Bates in the News
President Elaine Tuttle Hansen |
On Nov. 9, President Elaine Tuttle Hansen was among a select group of educational leaders to face the national press at the annual Higher Education Media Dinner, in New York.
For this edition of the event, Hansen and representatives of the universities of Chicago, Notre Dame, and Texas (Austin), among others, met with reporters from media organizations including The New York Times, National Public Radio, NBC, ABC, The Associated Press, Time, and Newsweek.
“Only about a dozen college and education leaders are invited” to the dinner, says Bates’ media relations chief Bryan McNulty, who accompanied Hansen to the dinner at the Penn Club. “Bates has done well securing two invitations in the past four years.” Topics around the table included the future of affirmative action, rising tuitions, and education’s role in preparing students for the global economy.
Also in the national news: Anthropologist Elizabeth Eames was quoted in the Dec. 11 New Yorker describing “a true goose-bump moment” at Bates. During a Martin Luther King Day panel in 2006, Eames looked on as a colleague from Colby had a stunning surprise reunion with people she first met in a Somali village years ago. The article detailed the travails and triumphs experienced by the local Somali population as it has settled into Lewiston.
Speaking of Bates and Colby, the two schools made a big splash in Sports Illustrated. Played in an absolute downpour, their Oct. 28 football game made for some striking images — and the magazine used one prominently in its Dec. 4 “Football America” issue.

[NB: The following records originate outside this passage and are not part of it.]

Learned estimates of DFT results for real and hypothetical materials

Calculations on Cd2GeSiP4 (I-4, #82) with ML-DFT-r2SCAN yield a largest longitudinal e of 0.10 C/m².
Calculations on SrMgO2 (P3121) with ML-DFT-r2SCAN yield a largest longitudinal e of 0.91 C/m².
With ML-r2SCAN+rVV10 and r2SCAN, we obtain for Sr2MgBiAs (Cmc21) a largest longitudinal e of 0.42 C/m².
With ML-DFT-r2SCAN, we obtain for Cu4SnAs10 (R3m, #160) a largest longitudinal e of 0.27 C/m².
Calculations on Ag2HgSiS4 (I-42m, #121) with ML-DFT-r2SCAN yield a largest longitudinal e of 0.48 C/m².
With ML-DFT-r2SCAN, we obtain for Zn2GeSiP4 (I-4) a largest longitudinal e of 0.08 C/m².
Calculations on W3MoN6 (R3, #146) with ML-PBEsol+U yield a largest longitudinal e of 0.48 C/m².
Calculations on ZnMnTi2O6 (R3, #146) with ML-r2SCAN+U and HSE06 yield a largest longitudinal e of 0.56 C/m².
With ML-DFT-r2SCAN, we obtain for BaMgTiTe4 (P1, #1) a largest longitudinal e of 0.40 C/m².
Calculations on Cd2Sn2AsSb3 (C2, #5) with ML-r2SCAN+rVV10 and r2SCAN yield a largest longitudinal e of 0.08 C/m².
With ML-DFT-r2SCAN, we obtain for InAl3P4 (P-43m, #215) a largest longitudinal e of 0.03 C/m².
Calculations on Na2CdGeS4 (Pna21) with ML-DFT-r2SCAN yield a largest longitudinal e of 0.43 C/m².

SHORT TERMS Maine news organizations looked to Professor John McClendon, of the African American and American cultural studies programs, for help as they covered the Kwanzaa and Martin Luther King Jr. holidays….As the U.S. Congress went Democratic in November, politics professor John Baughman talked with The Associated Press about what new influence Maine’s senators, moderate Republicans Susan Collins and Olympia Snowe, might wield.…The enterprising Bangor Daily News, in localizing the story about Wal-Mart’s decision to stop offering layaways, tapped the expertise of Bates economist James Hughes in December. Hughes has researched impacts on the Maine labor market caused by the discount giant….After reading about Shirl Penney ’99 and his late grandfather in the Summer 2005 edition of Bates Magazine, Yankee Magazine editor Mel Allen was inspired to write his own treatment of this poignant story.